Whenever a new season of The Crown drops, Wikipedia searches for Queen Elizabeth and associated Royal family members increase by five-fold. A tsunami of google searches about Prince Philip, Prince Charles, Princess Diana, and specific historical circumstances washes over the internet. All of the sudden, millions of people are interested in long-forgotten events, such as the Great Smog of London.
Historical dramas offer entertainment, but they also stretch the truth, taking liberties with what really occurred for the sake of keeping eyeballs glued to the screen. When we watch a show about a historical event, one with which we are vaguely familiar, we tend to want to know more. Is this really how it happened? Our curiosity is activated and we go searching for answers. Historical dramas are perfect curiosity igniting machines. They give us just enough to wet our pallet, and the rest is up to us.
Enter: psychological research. The information gap theory of curiosity states that we need a little space between what we know and what we don’t to push us towards searching for more.
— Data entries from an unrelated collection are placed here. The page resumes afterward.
Computed values

Q: What does PBE+D3(BJ) give for Ta2WReS8 [Pmm2] (+2% isotropic strain within the (010) plane)?
A: The longest distance from Ta to its first shell of neighbours is 2.468 Å and the strain normal to the (010) plane is -0.513 %.

Task: estimate the LDA result for a two-dimensional crystal of Bi2Se2Te (isotropic in-plane strain of -1.6%).
Answer: lowest optical phonon at the zone centre (negative if imaginary) 42.25 cm⁻¹

Task: estimate the MACE-MPA-0 (machine-learned potential) result for GaAlO3 [Cm] (-1% isotropic strain within the (010) plane).
Answer: energy relative to the unstrained cell 2.376 meV/atom and mean in-plane stress, positive in tension -3.758 GPa

Task: estimate the r2SCAN result for MgCd3Cu2O6 [P3m1] (-0.8% isotropic strain within the (0001) plane).
Answer: strain normal to the (0001) plane 0.875 %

This gap invites filling, and filling it is what curiosity is all about. We’re motivated to find an answer. But like the story of Goldilocks and the three bears, if the gap is too small or too large, it’s not worth our while.
There’s no quicker way to kill curiosity than to be overconfident. When you think you know everything, there’s no questions left to answer, no gaps to fill. In a study on confidence and curiosity, researchers from the University of Rochester found that the relationship resembled an inverted-U. If confidence in the information was too low, curiosity followed suit: the gap was too large, subjects didn’t know enough to kickstart the intellectual juices and the effort it’d take them to learn more seemed too great. This is what happens if you pick up a textbook on a subject you know nothing about. You have no information to prime your curiosity juices, perhaps you aren’t even aware that a gap that exists. It feels more like a never-ending abyss. If, on the other hand, confidence is too high, curiosity plummets. Why? Because there is no need to search for more, you know everything already, or so you tell yourself.
These same researchers found that curiosity was highest when subjects had some underlying knowledge about a subject, but also enough doubt and uncertainty where they weren’t quite sure. Basically, curiosity is in full effect at a Goldilocks middle point between perceived knowing and not knowing about a topic.
Herein lies why The Crown generates so many google searches. We’re all vaguely familiar with the Royal Family; we may even remember hearing or reading about some of the events that occurred in the show. We know there’s some truth to what we’re watching, but we aren’t entirely confident about what’s fact and what’s fiction. Curiosity is sparked, and the search for answers ensues.
The takeaway for life outside of historical TV shows is rather straightforward. First, the more breadth in your knowledge, the more potential you have for curiosity to strike. Knowing a little about a lot of things means that you have lots of gaps to fill. This is way intellectual breadth can be so powerful. It gives you all kinds of opportunities to go deep (and connect ideas from disparate domains). Secondly, if you want to be curious, then remember, if you are overconfident and think you know everything, you’ve eliminated the gap. You’ve killed curiosity. In particular, be careful as you gain expertise. It’s imperative that you keep your humility. Expertise brings confidence, but the only way you continue to grow is if you stay curious. The moment you think you know everything is the moment you’ve extinguished the flame.